No account such as this can ignore the excitement in the rediscovery of neglected works which change our view of the period and in this regard the art trade has fulfilled a crucial role. I am particularly grateful to Jenna Burlingham, James Rawlin, Susannah Pollen, Susan Kent, Janet Green, Ruth Watson, Jonathan Horwich, Rachel Hidderley, Camilla d’Arcy Irvine, Sonia Bekkerman, David Messum, Michael Child, Richard Green, Victoria Law, Alan Hobart, Mary Hobart, Andrew McIntosh Patrick, Peyton Skipwith and many others. Chris Pearson, over the last few years, has been keen to discuss Orpen with me, and latterly, my research student, Cecilia Holmes, has been responsible for opening up Charles Sims for future study.
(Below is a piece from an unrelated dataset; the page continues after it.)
- Br₃Cl₃Na₂Te (Cm): HSE06 hybrid DFT calculated lowest direct band-gap energy E_dir 3.248 eV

Finally, my thanks are due to my editors at Ashgate, Pamela Edwardes and David Peters Corbett. I am most indebted to my colleagues in the Visual Culture in Britain team at Northumbria, particularly to Ysanne Holt for constructive criticism on a number of chapters, and to Laura Newton and Barbara Sweet for assisting in the final preparation of the manuscript.
Kenneth McConkey
January 2002
The Author and Ashgate Publishing Co. gratefully acknowledge the receipt of a subsidy for the publication of this volume from an anonymous source.